A Merger of NLPXML 2007 and FLAC 2007

Linguistically annotated corpora play a major role in parsing, information extraction, question answering, machine translation and many other areas of computational linguistics, and provide an empirical testbed for theoretical linguistics research. This has led to a proliferation of annotation systems, frameworks, formats, and schemes. Recognition of the need to harmonize annotation practices and frameworks has become increasingly critical, as witnessed by numerous workshops dealing with different aspects of linguistic annotation over the past few years.

The Linguistic Annotation Workshop (The LAW) will provide the first single forum for consideration of these different aspects by merging NLPXML: Natural Language Processing and XML and FLAC: Frontiers in Linguistically Annotated Corpora, which is itself a merger between Linguistically Interpreted Corpora (LINC) and Frontiers in Corpus Annotation (FCA). In total, the LAW will be the convergence of 14 previous workshops (5 NLPXML, 1 FLAC, 6 LINC and 2 FCA).

The goals of this workshop include:

(1) The exchange and propagation of research results with respect to the annotation, manipulation and exploitation of corpora, taking into account different applications and theoretical investigations in the field of language technology and research;
(2) Working towards the harmonization and interoperability from the perspective of the increasingly large number of tools and frameworks that support the creation, instantiation, manipulation, querying, and exploitation of annotated resources;
(3) Working towards a consensus on all issues crucial to the advancement of the field of corpus annotation.

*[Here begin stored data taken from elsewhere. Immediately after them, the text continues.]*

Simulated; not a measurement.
{"formula": "Y6RuBr10", "space_group": "P-1", "property": "refractive index and optical absorption", "method": {"name": "r²SCAN+rVV10 by independent particles, moved to HSE06's gap, without excitons, local fields, phonons or spin–orbit coupling", "program": "dft", "known_error": "We have no test on magnets, and in our tests on 54 other crystals with direct gaps over 1.2 eV, it missed the refractive index measured below the gap by 3% on average."}, "notes": ["The onsets share the error of HSE06's gap. We have no test on such magnets, and in our tests on 44 magnetic insulators of 3d metals HSE06 missed the measured gap by 0.7 eV on average.", "The remaining notes are on the crystal's structure and ground state.", "r²SCAN+rVV10 can choose the wrong magnetic order, or give one to a crystal that really has none."], "caution": "Some of these results are doubtful; see the notes after them.", "structure": {"cell": {"a": 7.266, "b": 9.012, "c": 9.009, "alpha": 108.52, "beta": 97.18, "gamma": 106.27}, "sites": [["Y", "2i", 0.026, 0.6997, 0.9063], ["Y", "2i", 0.1221, 0.043, 0.7516], ["Y", "2i", 0.3772, 0.144, 0.1865], ["Ru", "1a", 0, 0, 0], ["Br", "2i", 0.0899, 0.3716, 0.8202], ["Br", "2i", 0.1977, 0.7297, 0.6376], ["Br", "2i", 0.2658, 0.0871, 0.4651], ["Br", "2i", 0.3671, 0.4677, 0.2792], ["Br", "2i", 0.4505, 0.8168, 0.0886]], "relaxed_in": "r²SCAN+rVV10", "starting_structure": "a calculated one from the Open Quantum Materials Database"}, "values": {"refractive_index_at_long_wavelengths": 2.62, "electronic_permittivity": 6.87, "refractive_index_at_589_nm": 2.6, "refractive_index_at_589_nm_by_polarisation": {"at 18° from a": 2.49, "at 34° from b": 2.63, "nearly perpendicular to the ab plane": 2.7}, "birefringence_at_long_wavelengths": 0.301, "birefringence_at_589_nm": 0.214, "abbe_number": null, "onset_of_direct_absorption_at_1_per_μm_eV": 0.7, "onset_above_band_gap_eV": 0.02, "onset_of_direct_absorption_at_10_per_μm_eV": 1.08, "direct_absorption_at_589_nm_per_μm": 8.4, "efficiency_of_an_ideal_solar_cell_0.5_μm_thick_by_direct_absorption_percent": 21.2}, "ground_state": {"method": "r²SCAN+rVV10", "program": "dft", "energy_above_hull_meV_per_atom": 4, "magnetic_order": "antiferromagnetic"}, "notes_on_the_results": {"notes": ["Every transition is moved up by 0.35 eV, which makes the least direct gap 0.69 eV, as in HSE06. That is also its band gap, to within 0.02 eV.", "The transition across r²SCAN+rVV10's least direct gap is forbidden or nearly so: its Kane energy 2|p|²/m is under 0.01 eV. The first transition at that point whose mean Kane energy is 1 eV or more lies 1.93 eV higher.", "Some polarisation reaches 1 per μm at 0.69 eV, and each has done so by 1.12 eV. But they don't all reach it at once until 1.69 eV.", "Up to 8 eV, the mean ε₂, smoothed by 0.1 eV, has 5 peaks, of which the lowest in energy and the most prominent are 2.9 at 0.8 eV, 3.7 at 2.6 eV, 4.1 at 3.2 eV and 5.2 at 5.0 eV.", "Light of 589 nm lies above the direct gap, so the index there is the real part of a complex one, which we haven't tested and which can change fast with the wavelength. The mean index rises by 0.0889 from 656 to 486 nm, for an Abbe number of 18.0, which doesn't count, since the crystal absorbs at or near those wavelengths.", "Sunlight (AM1.5G) offers 61.1 mA/cm² above the band gap of 0.67 eV, of which a film 500 nm thick on a mirror, with no reflection at its front, absorbs 57.6. With only the radiative loss of a perfect absorber with that gap, a film's efficiency would be 21.2%. That is as uncertain as the absorption near the edge.", "The shift exceeds the gap that it corrects, so the strength of the absorption near the edge is uncertain. Where that absorption is strong, the index is uncertain too, even at long wavelengths. In a magnet one shift for all transitions is crude, and those within an ion's own shell, which colour many such crystals, are missing.", "The remaining notes are on the crystal's structure and ground state.", "In r²SCAN+rVV10, a gap as narrow as this crystal's is often half the real one, or less."]}, "run_times": {"this_property": ["HSE06 single point with band energies (34 atoms, 6 k-points, bands at 6 k-points, spin-polarised): 1.7 min on 32 vCPUs (Intel Xeon).", "PBEsol+U single point (34 atoms, 4 k-points, spin-polarised): 27 s on 4 vCPUs (Intel Xeon).", "HSE06 single point (34 atoms, 6 k-points, spin-polarised): 64 s on 32 vCPUs (Intel Xeon).", "r²SCAN+rVV10 single point with independent-particle optics (34 atoms, 48 k-points, 12-point k-mesh for the optics, 403 bands, k·p interpolation between the k-points, spin-polarised): 6.5 min on 16 vCPUs (Intel Xeon).", "r²SCAN+rVV10 single point with independent-particle optics (34 atoms, 48 k-points, 1 k-point for the optics, 114 empty bands, spin-polarised): 5.5 min on 16 vCPUs (Intel Xeon).", "Together these used 4.7 vCPU-hours."]}}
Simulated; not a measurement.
{"formula": "LuBiO4", "space_group": "P2/c", "property": "orbital make-up of the electronic states", "method": {"name": "r²SCAN, with Löwdin's projections of the states", "program": "our DFT code", "known_error": "In our tests on 61 crystals, our DFT code and VASP agreed within 0.05 eV on a centre and 1 point on a share nine times in ten, but another choice of orbitals often changes a share by 10 to 60% of itself, and typically moves a centre by 0.1 eV, or by 0.3 for an early metal's d and 0.7 for a metal's p."}, "notes": ["Our DFT code projects the states on free atoms' orbitals, made orthogonal by Löwdin's method, and our own script averages over energy, so counts and shares are approximate.", "A shell's centre is the mean energy of the middle 80% of its filled states, over all its element's atoms, and its marks are the means around their 10% and 90% points. Its count includes its share of the bonds, so a formally empty shell has one too.", "What a shell has below the lowest energy that is counted, as in the 2s bands of N, O and F, is left out, so its count can be short.", "Energies are from the valence-band top, and states are counted down to −12 eV, or −17 for Bi 6s. A shell may have gaps between its marks, so its centre is a mean and needn't be a level. Weight in a distant band can pull a mark far out, and the centre too.", "The shares of the highest filled and the lowest empty state are means over any states that are degenerate with them. Those within 0.3 eV can differ, since a flatter band nearby can outweigh that state.", "The rest of the states lies in shells that aren't named, such as most elements' outer s, or in no orbital, as between the atoms. Most metals' empty p shells aren't projected on, so their neighbours' counts and shares take in part of that weight.", "The d shell of Lu is wide enough to take in part of the neighbours' states, so its weight in the filled states can be too high.", "r²SCAN puts Lu's filled 4f levels too high, so their centre is too shallow, and their share of the highest filled states can be too high.", "These states are calculated without spin–orbit coupling, which would split Bi 6p and Lu 4f."], "values": {"filled_shells": {"Lu 5d": {"electrons_per_atom": 1.1, "centre_eV": -2.64, "lower_mark_eV": -4.9, "upper_mark_eV": -0.8}, "Lu 4f": {"electrons_per_atom": 14.0, "centre_eV": -1.62, "lower_mark_eV": -2.0, "upper_mark_eV": -1.1}, "Bi 6s": {"electrons_per_atom": 1.0, "centre_eV": -8.59, "lower_mark_eV": -9.3, "upper_mark_eV": -6.6}, "Bi 6p": {"electrons_per_atom": 1.1, "centre_eV": -3.91, "lower_mark_eV": -4.7, "upper_mark_eV": -2.1}, "O 2p": {"electrons_per_atom": 4.9, "centre_eV": -2.06, "lower_mark_eV": -4.6, "upper_mark_eV": -0.5}}, "shares_within_0.3_eV_of_the_valence_band_top_percent": {"O 2p": 87, "Lu 4f": 10, "Lu 5d": 1, "the rest": 1}, "shares_within_0.3_eV_of_the_conduction_band_bottom_percent": {"O 2p": 56, "Bi 6s": 23, "Lu 5d": 2, "the rest": 18}, "shares_of_the_highest_filled_state_percent": {"O 2p": 92, "Lu 4f": 6, "the rest": 1}, "shares_of_the_lowest_empty_state_percent": {"O 2p": 53, "Bi 6s": 23, "Lu 5d": 1, "the rest": 23}}, "structure": {"cell": {"a": 5.184, "b": 5.415, "c": 5.404, "beta": 92.38}, "sites": [["Lu", "2e", 0, 0.2413, 0.25], ["Bi", "2f", 0.5, 0.7318, 0.25], ["O", "4g", 0.2424, 0.0502, 0.5575], ["O", "4g", 0.2463, 0.4542, -0.0341]], "relaxed_in": "r²SCAN", "starting_structure": "a calculated one, made by putting other elements into a structure from the Materials Project or the Crystallography Open Database and relaxing it with the learned potential PET-OMat"}, "ground_state": {"method": "r²SCAN", "program": "our DFT code", "energy_above_hull_meV_per_atom": 0, "magnetic_order": "none"}, "notes_on_the_results": {"notes": ["The remaining notes are on the crystal's structure and ground state.", "At its size, the gap in r²SCAN is typically 20 to 40% too narrow, by our tests, and can be under half the real one."]}, "run_times": {"this_property": ["Our DFT code, r²SCAN single point with density of states (12 atoms, 6×6×6 k-mesh, 1,210-point k-mesh for the density of states): 26 s on 16 vCPUs (AMD EPYC)."]}}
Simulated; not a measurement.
{"formula": "BaAgF4", "space_group": "C2/c", "property": "relaxed structure and formation energy", "method": {"name": "r²SCAN", "program": "dft", "known_error": "On oxides and halides in our tests, it missed measured formation enthalpies by 0.07 eV per atom and volumes by 1% on average. Its competing phases and elements may have used any of our builds. Put on one zero, their energies agreed within 0.13 meV per atom in nine of ten, but about one magnetic run in fifty ended in another state."}, "notes": ["The hull is built from a list of measured and predicted phases of these elements, in the same method. Most of those were relaxed by a learned potential and then loosely by DFT, which in a few left the potential's cell as it was.", "In our tests the cohesive energies of 22 transition metals missed by 0.4 eV per atom on average, and a compound carries its elements' errors in proportion.", "A label such as F1 counts that element's sites, in the structure's order.", "The formation energy is relative to fcc Ag, bcc Ba and F₂ molecules.", "r²SCAN can choose the wrong magnetic order, or give one to a crystal that really has none."], "caution": "Some of these results are doubtful; see the notes after them.", "structure": {"cell": {"a": 10.943, "b": 4.764, "c": 7.81, "beta": 105.99}, "sites": [["Ag", "4c", 0.25, 0.25, 0], ["Ba", "4e", 0, 0.2572, 0.25], ["F", "8f", 0.0501, 0.2474, 0.9341], ["F", "8f", 0.2444, 0.0943, 0.3365]], "relaxed_in": "r²SCAN", "before_relaxation": {"source": "a calculated one from the Alexandria database", "space_group": "C2/c", "cell": {"a": 12.347, "b": 4.681, "c": 7.81, "beta": 105.98}, "sites": [["Ag", "4c", 0.25, 0.25, 0], ["Ba", "4e", 0, 0.2371, 0.25], ["F", "8f", 0.0655, 0.2721, 0.9444], ["F", "8f", 0.2148, 0.0984, 0.3257]]}}, "values": {"formation_energy_eV_per_atom": -2.721, "energy_above_hull_meV_per_atom": 43, "cohesive_energy_eV_per_atom": 4.12, "band_gap_eV": 1.15, "gap_is_direct": false, "least_direct_gap_eV": 2.0, "density_g_per_cm3": 5.45, "volume_Å3_per_atom": 16.31, "magnetic_order": "ferromagnetic", "kind_of_order_is_decided_in_this_method": false, "net_moment_μB_per_formula_unit": 1.0, "dimensions_of_bonding": 3, "is_polar": false, "nearest_neighbours_Å": {"Ag–F": 2.07, "Ba–F": 2.67}, "neighbours": {"Ag": "6 F (2 at 2.07, 2 at 2.10 and 2 at 2.75 Å)", "Ba": "8 F at 2.67 to 2.78 Å [2 more F at 3.45 Å]", "F1": "1 Ag at 2.10 Å and 3 Ba (1 at 2.67, 1 at 2.74 and 1 at 2.78 Å)", "F2": "2 Ag at 2.07 and 2.75 Å and 1 Ba at 2.69 Å"}, "shortest_distances_of_other_pairs_Å": {"Ag–Ba": 3.72}, "lowest_mixture_of_other_formulas": [{"formula": "AgF2", "space_group": "Pbca", "share_of_atoms": 0.5, "formation_energy_eV_per_atom": -1.328, "structure_is_from": "the Materials Project"}, {"formula": "BaF2", "space_group": "Fm-3m", "share_of_atoms": 0.5, "formation_energy_eV_per_atom": -4.183, "structure_is_from": "the Materials Project"}], "energy_above_that_mixture_meV_per_atom": 35}, "notes_on_the_results": {"notes": ["DFT reaches this structure both by itself and after a learned potential has taken the relaxation's first steps. No distortion of lower symmetry was looked for, except any that an order of spins or orbitals brings, so the crystal may be unstable against one.", "Through its 6 F, Ag shares edges with 4 Ba, and corners with 4 Ag (Ag–F–Ag 143°) and 2 Ba. Through its 8 F, Ba shares edges with 4 Ag and 6 Ba, and corners with 2 Ag.", "The crystal lies 43 meV per atom above another structure of this formula, one from OQMD in space group I4/mcm. That structure has a formation energy of −2.764 eV per atom and 17.7 Å³ per atom, and is listed with 12 atoms in its primitive cell. On its own mesh of k-points, that structure's gap is 1.1 eV in r²SCAN (a full calculation may find another magnetic order, and a gap that differs by about 1 eV).", "The magnetic order is undecided, since the lowest states are too close to rank with confidence.", "The band gap runs from the top of the valence bands at the zone-boundary point k = (1, 0, 0) in the majority spin to the bottom of the conduction bands at the zone-boundary point k = (0.5, 0.5, 0) in the other. The least direct gap within one spin lies at the zone-boundary point k = (1, 0, 0). Here k is in the reciprocal axes of the conventional cell.", "Without a U, the gap in r²SCAN of a compound with moments on an open d shell can be several times too narrow."]}, "run_times": {"relaxation_and_ground_state": ["The learned potential PET-MAD, first guess at the structure, which DFT may not use (12 atoms): 21 s on 4 vCPUs (Intel Xeon).", "r²SCAN single point, 10 runs: from 8 s (12 atoms, 50 k-points, light settings) to 21 s (24 atoms, 25 k-points, spin-polarised, light settings) on 4 vCPUs (AMD EPYC), summing to 2.1 min.", "r²SCAN single point, 17 runs (spin-polarised): from 5 s (24 atoms, 30 k-points, light settings) to 76 s (48 atoms, 64 k-points) on 16 vCPUs (AMD EPYC), summing to 4.8 min.", "r²SCAN relaxation, 5 runs (spin-polarised): from 5 s (12 atoms, 30 k-points, 2 steps) to 21 s (24 atoms, 24 k-points, 9 steps) on 16 vCPUs (AMD EPYC), summing to 60 s.", "r²SCAN single point with band energies, 2 runs (12 atoms, 256 k-points, spin-polarised): 13 s (bands at 22 k-points) and 21 s (bands at 86 k-points) on 16 vCPUs (AMD EPYC).", "Together these used 1.9 vCPU-hours."]}}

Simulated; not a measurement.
{"formula": "BaCuF6", "space_group": "P-1", "property": "orbital make-up of the electronic states", "method": {"name": "r²SCAN, with Löwdin's projections of the states", "program": "our DFT code", "known_error": "In our tests on 61 crystals, our DFT code and VASP agreed within 0.05 eV on a centre and 1 point on a share nine times in ten, but another choice of orbitals often changes a share by 10 to 60% of itself, and typically moves a centre by 0.1 eV, or by 0.3 for an early metal's d and 0.7 for a metal's p."}, "notes": ["Our DFT code projects the states on free atoms' orbitals, made orthogonal by Löwdin's method, and our own script averages over energy, so counts and shares are approximate.", "A shell's centre is the mean energy of the middle 80% of its filled states, over all its element's atoms, and its marks are the means around their 10% and 90% points. Its count includes its share of the bonds, so a formally empty shell has one too.", "What a shell has below the lowest energy that is counted, as in the 2s bands of N, O and F, is left out, so its count can be short.", "Energies are from the valence-band top, and states are counted down to −12 eV, or −17 for Ba 5p. A shell may have gaps between its marks, so its centre is a mean and needn't be a level. Weight in a distant band can pull a mark far out, and the centre too.", "The shares of the highest filled and the lowest empty state are means over any states that are degenerate with them. Those within 0.3 eV can differ, since a flatter band nearby can outweigh that state.", "The rest of the states lies in shells that aren't named, such as most elements' outer s, or in no orbital, as between the atoms. Most metals' empty p shells aren't projected on, so their neighbours' counts and shares take in part of that weight.", "The empty d shell of Ba is projected on for the shares, and not for the counts.", "The d shell of Ba is wide enough to take in part of the neighbours' states, so its weight in the filled states can be too high.", "These states are calculated without spin–orbit coupling, which would split Ba 5p.", "The remaining notes are on the crystal's structure and ground state.", "r²SCAN can choose the wrong magnetic order, or give one to a crystal that really has none."], "caution": "The crystal's structure or ground state is in some doubt; see the notes after the results.", "values": {"filled_shells": {"Ba 5p": {"electrons_per_atom": 6.0, "centre_eV": -8.81, "lower_mark_eV": -8.9, "upper_mark_eV": -7.6}, "Cu 3d": {"electrons_per_atom": 8.6, "centre_eV": -4.24, "lower_mark_eV": -5.7, "upper_mark_eV": -1.3}, "F 2p": {"electrons_per_atom": 5.6, "centre_eV": -2.04, "lower_mark_eV": -4.6, "upper_mark_eV": -0.7}}, "shares_within_0.3_eV_of_the_valence_band_top_percent": {"F 2p": 70, "Cu 3d": 27, "Ba 5d": 1, "the rest": 2}, "shares_within_0.3_eV_of_the_conduction_band_bottom_percent": {"F 2p": 62, "Cu 3d": 34, "Ba 5d": 1, "the rest": 3}, "shares_of_the_highest_filled_state_percent": {"F 2p": 71, "Cu 3d": 26, "the rest": 3}, "shares_of_the_lowest_empty_state_percent": {"F 2p": 61, "Cu 3d": 35, "Ba 5d": 2, "the rest": 3}}, "structure": {"cell": {"a": 4.655, "b": 4.839, "c": 4.952, "alpha": 97.47, "beta": 98.89, "gamma": 98.61}, "sites": [["Ba", "1a", 0, 0, 0], ["Cu", "1h", 0.5, 0.5, 0.5], ["F", "2i", 0.185, 0.5669, 0.282], ["F", "2i", 0.2782, 0.1919, 0.5661], ["F", "2i", 0.4235, 0.731, 0.8158]], "relaxed_in": "r²SCAN", "starting_structure": "a calculated one from the Open Quantum Materials Database"}, "ground_state": {"method": "r²SCAN", "program": "our DFT code", "energy_above_hull_meV_per_atom": 2, "magnetic_order": "antiferromagnetic"}, "notes_on_the_results": {"notes": ["The highest energy at which Ba 5p holds most of the states is −8.63 eV, and the next band begins 2.55 eV above that.", "The remaining notes are on the crystal's structure and ground state.", "Without a U, the gap in r²SCAN of a compound with moments on an open d shell can be several times too narrow."]}, "run_times": {"this_property": ["Our DFT code, r²SCAN single point with density of states, 2 runs (16 atoms, 120 k-points, 864-point k-mesh for the density of states, spin-polarised): 51 to 54 s each on 16 vCPUs (AMD EPYC).", "Of these, the runs added for the analysis of the shells (methods run: r²SCAN) used 14 vCPU-minutes.", "Of these, the runs added for the analysis of the band edges (methods run: r²SCAN) used 14 vCPU-minutes.", "A calculation may also rest on runs that weren't added for it."]}}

The workshop will include presentations of long (8 page) and short (4 page) papers, demonstrations of annotation tools and invited presentations by "working groups", as discussed here, followed by an open discussion. Long papers should reflect work in an advanced state, but short papers may describe more preliminary work and pilot studies. Papers topics may cover any aspect of linguistic annotation including:

  1. New and innovative annotation schemes
  2. Machine learning and knowledge-based methods for automation of corpus annotation
  3. Linguistic considerations for merging of annotation of distinct phenomena
  4. Comparison of annotation schemes
  5. Evaluation considerations for corpus annotation
  6. Comparison and/or evaluation of existing annotation systems, including functionality, common/missing features, accommodation of different input/output formats and resource types (lexicons, knowledge bases, ontologies, etc.)
  7. Creation, maintenance, and interactive exploration of annotation structures and annotated data
  8. Representation formats/structures for merged annotations of different phenomena, and means to explore/manipulate them
  9. Assessment of, and potential means to achieve, interoperability of annotation formats/frameworks among different systems as well as different tasks, frameworks, modalities, and languages

The workshop will also include a one-hour demonstration session for annotation systems and tools. Proposals for system demonstrations should follow the short paper submission format. The proposal should provide an overview of the system to be demonstrated, including functionality, supported input/output formats or structures, supported languages and modalities, etc. Accepted proposals will appear in the proceedings and are intended to provide background for the demonstration.

We will also be giving an Innovative Student Annotation Award to one student presenter -- please indicate if your paper is a student paper. This includes waiving of the workshop fee for one student.

Target Audience

Those interested in creating and using existing and future annotated corpora and other language resources. This includes annotators, lexicographers, system developers and those designing NLP system evaluation tasks for the NLP community.